Romeo and Juliet by William Shakespeare was written around the 16th
century. Shakespeare’s “Romeo and Juliet” is a love-tragedy about two
people who fall in love from two feuding families. The intended
audience was for Elizabethans who visited the theatre regularly.
An Elizabethan lover was very different to a typical lover nowadays.
An Elizabethan was a deeply pious person and was typically married at
a very young age. This can be illustrated by Juliet who is only 13 or
14 and yet she marries Romeo despite the fact that he is also quite
young. The lover would attract the opposite sex by the use of poetry
and various romantic words.
As well as different characteristics, a typical Elizabethan lover also
held different moral values.
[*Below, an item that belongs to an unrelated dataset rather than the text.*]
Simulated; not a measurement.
{"series": "A free film of a compound in the phase monoclinic (P2₁/c) with (001) faces, 6 layers of cations thick, at -1.5% biaxial strain, bare", "what_changes": "the compound", "about": "These values are gathered from the members' own records, and the series may have further members that aren't given here. A pair of members is compared in the methods that have both. The methods disagree on it if two put it in opposite orders, each by more than any stated margin, and it's otherwise too close to tell if one is within that margin. Signs are counted likewise. A percentage is null where the mean size is within the margin. Agreement between methods doesn't show that they're right.", "quantities": [{"quantity": "the mean surface energy of its two faces, in J/m²", "methods_and_checks": ["Single points, in VASP unless another code is named, on r²SCAN+rVV10 structures that the learned potential PET-MAD searched, at 0 K with static nuclei. One-shot HSE06 is HSE06's energy and levels on r²SCAN+rVV10's orbitals, without self-consistency. r²SCAN+rVV10's shifts of the outer atoms, against 18 from diffraction on TiO2, Al2O3, MgO and ZnO: 64% off on average (our mark is 40%), and 12 are too large in size; 16 of 18 have the right sign. This missed our marks. The check of bare surface energies against measurements is pending. A search with twice the effort, from another seed, found a lower form, by over 0.02 J/m², in 0 of 39 bare films that keep their phase. The largest gain was 0.00 J/m², or 0% of their mean surface energy."], "members": [{"member": "HfO2", "r²SCAN+rVV10": 1.966, "r²SCAN": 1.697, "PBEsol": 1.637, "LDA": 1.942, "one-shot HSE06": 1.549, "HSE06": 1.545}, {"member": "ZrO2", "r²SCAN+rVV10": 1.755, "r²SCAN": 1.51, "PBEsol": 1.491, "LDA": 1.796, "one-shot HSE06": 1.416, "HSE06": 1.417}, {"member": "Hf0.5Zr0.5O2", "r²SCAN+rVV10": 1.855, "r²SCAN": 1.598, "PBEsol": 1.562, "LDA": 1.867, "one-shot HSE06": 1.479, "HSE06": 1.477}], "agreement": {"margin": 0.02, "all methods": {"on_each_member's_sign": {"agree": 3, "disagree": 0}, "on_each_pair's_order": {"agree": 3, "disagree": 0}}, "r²SCAN against r²SCAN+rVV10": {"on_each_member's_sign": {"agree": 3, "disagree": 0}, "on_each_pair's_order": {"agree": 3, "disagree": 0}, "mean_difference": -0.257, "mean_absolute_difference_as_percent_of_the_mean_size": 13.8, "mean_absolute_difference_in_changes_between_members_as_percent_of_their_mean_size": 11.4}, "PBEsol against r²SCAN+rVV10": {"on_each_member's_sign": {"agree": 3, "disagree": 0}, "on_each_pair's_order": {"agree": 3, "disagree": 0}, "mean_difference": -0.295, "mean_absolute_difference_as_percent_of_the_mean_size": 15.9, "mean_absolute_difference_in_changes_between_members_as_percent_of_their_mean_size": 30.8}, "LDA against r²SCAN+rVV10": {"on_each_member's_sign": {"agree": 3, "disagree": 0}, "on_each_pair's_order": {"agree": 3, "disagree": 0}, "mean_difference": 0.00967, "mean_absolute_difference_as_percent_of_the_mean_size": 1.4, "mean_absolute_difference_in_changes_between_members_as_percent_of_their_mean_size": 30.8}, "one-shot HSE06 against r²SCAN+rVV10": {"on_each_member's_sign": {"agree": 3, "disagree": 0}, "on_each_pair's_order": {"agree": 3, "disagree": 0}, "mean_difference": -0.377, "mean_absolute_difference_as_percent_of_the_mean_size": 20.3, "mean_absolute_difference_in_changes_between_members_as_percent_of_their_mean_size": 37.0}, "HSE06 against r²SCAN+rVV10": {"on_each_member's_sign": {"agree": 3, "disagree": 0}, "on_each_pair's_order": {"agree": 3, "disagree": 0}, "mean_difference": -0.379, "mean_absolute_difference_as_percent_of_the_mean_size": 20.4, "mean_absolute_difference_in_changes_between_members_as_percent_of_their_mean_size": 39.3}}}, {"quantity": "the film's energy over the compound's usual crystal, in meV per cation", "methods_and_checks": ["Single points, in VASP unless another code is named, on r²SCAN+rVV10 structures that the learned potential PET-MAD searched, at 0 K with static nuclei. One-shot HSE06 is HSE06's energy and levels on r²SCAN+rVV10's orbitals, without self-consistency. r²SCAN+rVV10's shifts of the outer atoms, against 18 from diffraction on TiO2, Al2O3, MgO and ZnO: 64% off on average (our mark is 40%), and 12 are too large in size; 16 of 18 have the right sign. This missed our marks. The check of bare surface energies against measurements is pending. A search with twice the effort, from another seed, found a lower form, by over 0.02 J/m², in 0 of 39 bare films that keep their phase. The largest gain was 0.00 J/m², or 0% of their mean surface energy."], "members": [{"member": "HfO2", "r²SCAN+rVV10": 545.7, "r²SCAN": 478.8, "PBEsol": 457.7, "LDA": 519.6, "one-shot HSE06": 434.4, "HSE06": 432.9}, {"member": "ZrO2", "r²SCAN+rVV10": 496.4, "r²SCAN": 433.8, "PBEsol": 417.8, "LDA": 484.3, "one-shot HSE06": 398.2, "HSE06": 398.8}, {"member": "Hf0.5Zr0.5O2", "r²SCAN+rVV10": 520.3, "r²SCAN": 455.4, "PBEsol": 437.2, "LDA": 501.5, "one-shot HSE06": 415.3, "HSE06": 414.8}], "agreement": {"margin": 3.0, "all methods": {"on_each_member's_sign": {"agree": 3, "disagree": 0}, "on_each_pair's_order": {"agree": 3, "disagree": 0}}, "r²SCAN against r²SCAN+rVV10": {"on_each_member's_sign": {"agree": 3, "disagree": 0}, "on_each_pair's_order": {"agree": 3, "disagree": 0}, "mean_difference": -64.8, "mean_absolute_difference_as_percent_of_the_mean_size": 12.4, "mean_absolute_difference_in_changes_between_members_as_percent_of_their_mean_size": 8.7}, "PBEsol against r²SCAN+rVV10": {"on_each_member's_sign": {"agree": 3, "disagree": 0}, "on_each_pair's_order": {"agree": 3, "disagree": 0}, "mean_difference": -83.2, "mean_absolute_difference_as_percent_of_the_mean_size": 16.0, "mean_absolute_difference_in_changes_between_members_as_percent_of_their_mean_size": 19.1}, "LDA against r²SCAN+rVV10": {"on_each_member's_sign": {"agree": 3, "disagree": 0}, "on_each_pair's_order": {"agree": 3, "disagree": 0}, "mean_difference": -19.0, "mean_absolute_difference_as_percent_of_the_mean_size": 3.6, "mean_absolute_difference_in_changes_between_members_as_percent_of_their_mean_size": 28.4}, "one-shot HSE06 against r²SCAN+rVV10": {"on_each_member's_sign": {"agree": 3, "disagree": 0}, "on_each_pair's_order": {"agree": 3, "disagree": 0}, "mean_difference": -105.0, "mean_absolute_difference_as_percent_of_the_mean_size": 20.1, "mean_absolute_difference_in_changes_between_members_as_percent_of_their_mean_size": 26.6}, "HSE06 against r²SCAN+rVV10": {"on_each_member's_sign": {"agree": 3, "disagree": 0}, "on_each_pair's_order": {"agree": 3, "disagree": 0}, "mean_difference": -105.0, "mean_absolute_difference_as_percent_of_the_mean_size": 20.2, "mean_absolute_difference_in_changes_between_members_as_percent_of_their_mean_size": 30.8}}}, {"quantity": "the film's gap, in eV", "methods_and_checks": ["Single points, in VASP unless another code is named, on r²SCAN+rVV10 structures that the learned potential PET-MAD searched, at 0 K with static nuclei. One-shot HSE06 is HSE06's energy and levels on r²SCAN+rVV10's orbitals, without self-consistency. The crystals' ionisation energies in HSE06, one-shot or self-consistent, against 9 from photoemission on oxides and GaN: 7% off on average (our mark is 10%), and 3 are too large in size; the changes between them are 71% off (mark 50%), and 24 of 27 go the right way. This missed our marks. A search with twice the effort, from another seed, found a lower form, by over 0.02 J/m², in 0 of 39 bare films that keep their phase. The largest gain was 0.00 J/m², or 0% of their mean surface energy. One-shot gaps are wider than self-consistent ones by 10% in TiO2, 33% in CeO2, and within 5% of them in our other compounds that had both."], "members": [{"member": "HfO2", "r²SCAN+rVV10": 4.25, "one-shot HSE06": 5.46, "HSE06": 5.34}, {"member": "ZrO2", "r²SCAN+rVV10": 4.02, "one-shot HSE06": 5.22, "HSE06": 5.1}, {"member": "Hf0.5Zr0.5O2", "r²SCAN+rVV10": 3.91, "one-shot HSE06": 5.13, "HSE06": 5.02}], "agreement": {"margin": 0.05, "all methods": {"on_each_member's_sign": {"agree": 3, "disagree": 0}, "on_each_pair's_order": {"agree": 3, "disagree": 0}}, "one-shot HSE06 against r²SCAN+rVV10": {"on_each_member's_sign": {"agree": 3, "disagree": 0}, "on_each_pair's_order": {"agree": 3, "disagree": 0}, "mean_difference": 1.21, "mean_absolute_difference_as_percent_of_the_mean_size": 29.8, "mean_absolute_difference_in_changes_between_members_as_percent_of_their_mean_size": 5.9}, "HSE06 against r²SCAN+rVV10": {"on_each_member's_sign": {"agree": 3, "disagree": 0}, "on_each_pair's_order": {"agree": 3, "disagree": 0}, "mean_difference": 1.09, "mean_absolute_difference_as_percent_of_the_mean_size": 26.9, "mean_absolute_difference_in_changes_between_members_as_percent_of_their_mean_size": 8.8}}}, {"quantity": "the crystal's ionisation energy through the film's faces, as their mean, in eV", "methods_and_checks": ["Single points, in VASP unless another code is named, on r²SCAN+rVV10 structures that the learned potential PET-MAD searched, at 0 K with static nuclei. One-shot HSE06 is HSE06's energy and levels on r²SCAN+rVV10's orbitals, without self-consistency. The crystals' ionisation energies in HSE06, one-shot or self-consistent, against 9 from photoemission on oxides and GaN: 7% off on average (our mark is 10%), and 3 are too large in size; the changes between them are 71% off (mark 50%), and 24 of 27 go the right way. This missed our marks. A search with twice the effort, from another seed, found a lower form, by over 0.02 J/m², in 0 of 39 bare films that keep their phase. The largest gain was 0.00 J/m², or 0% of their mean surface energy. One-shot gaps are wider than self-consistent ones by 10% in TiO2, 33% in CeO2, and within 5% of them in our other compounds that had both."], "members": [{"member": "HfO2", "r²SCAN+rVV10": 7.91, "one-shot HSE06": 8.65, "HSE06": 8.64}, {"member": "ZrO2", "r²SCAN+rVV10": 7.77, "one-shot HSE06": 8.51, "HSE06": 8.49}, {"member": "Hf0.5Zr0.5O2", "r²SCAN+rVV10": 7.83, "one-shot HSE06": 8.56, "HSE06": 8.54}], "agreement": {"margin": 0.05, "all methods": {"on_each_member's_sign": {"agree": 3, "disagree": 0}, "on_each_pair's_order": {"agree": 2, "disagree": 0, "too_close_to_tell": 1}}, "one-shot HSE06 against r²SCAN+rVV10": {"on_each_member's_sign": {"agree": 3, "disagree": 0}, "on_each_pair's_order": {"agree": 2, "disagree": 0, "too_close_to_tell": 1}, "mean_difference": 0.737, "mean_absolute_difference_as_percent_of_the_mean_size": 9.4, "mean_absolute_difference_in_changes_between_members_as_percent_of_their_mean_size": 7.1}, "HSE06 against r²SCAN+rVV10": {"on_each_member's_sign": {"agree": 3, "disagree": 0}, "on_each_pair's_order": {"agree": 2, "disagree": 0, "too_close_to_tell": 1}, "mean_difference": 0.72, "mean_absolute_difference_as_percent_of_the_mean_size": 9.2, "mean_absolute_difference_in_changes_between_members_as_percent_of_their_mean_size": 14.3}}}, {"quantity": "the mean surface stress, in N/m", "methods_and_checks": ["Single points, in VASP unless another code is named, on r²SCAN+rVV10 structures that the learned potential PET-MAD searched, at 0 K with static nuclei. One-shot HSE06 is HSE06's energy and levels on r²SCAN+rVV10's orbitals, without self-consistency. It hasn't been checked against measurements. A search with twice the effort, from another seed, found a lower form, by over 0.02 J/m², in 0 of 39 bare films that keep their phase. The largest gain was 0.00 J/m², or 0% of their mean surface energy."], "members": [{"member": "HfO2", "r²SCAN+rVV10": 4.74}, {"member": "ZrO2", "r²SCAN+rVV10": 4.59}, {"member": "Hf0.5Zr0.5O2", "r²SCAN+rVV10": 4.69}]}]}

Society at that time believed strongly
in maintaining high moral values and trying to set good examples for
the rest of their community. For instance, if two people fell in love
with each other, but they were not married at the time, (or were from
two feuding families), it would be frowned upon by other members of
society for those two people to act upon their emotions & feelings of
love. Instead, people believed one should actually obtain permission
from their parents before subsequently formalising their love in the
sanctity of marriage.
The main characters in Act 1 scene 1 are: Romeo (Lord & Lady
Montague’s son), Benvolio (Romeo’s cousin); and in Act 1 scene 5:
Romeo, Juliet (Lord & Lady Capulet’s daughter).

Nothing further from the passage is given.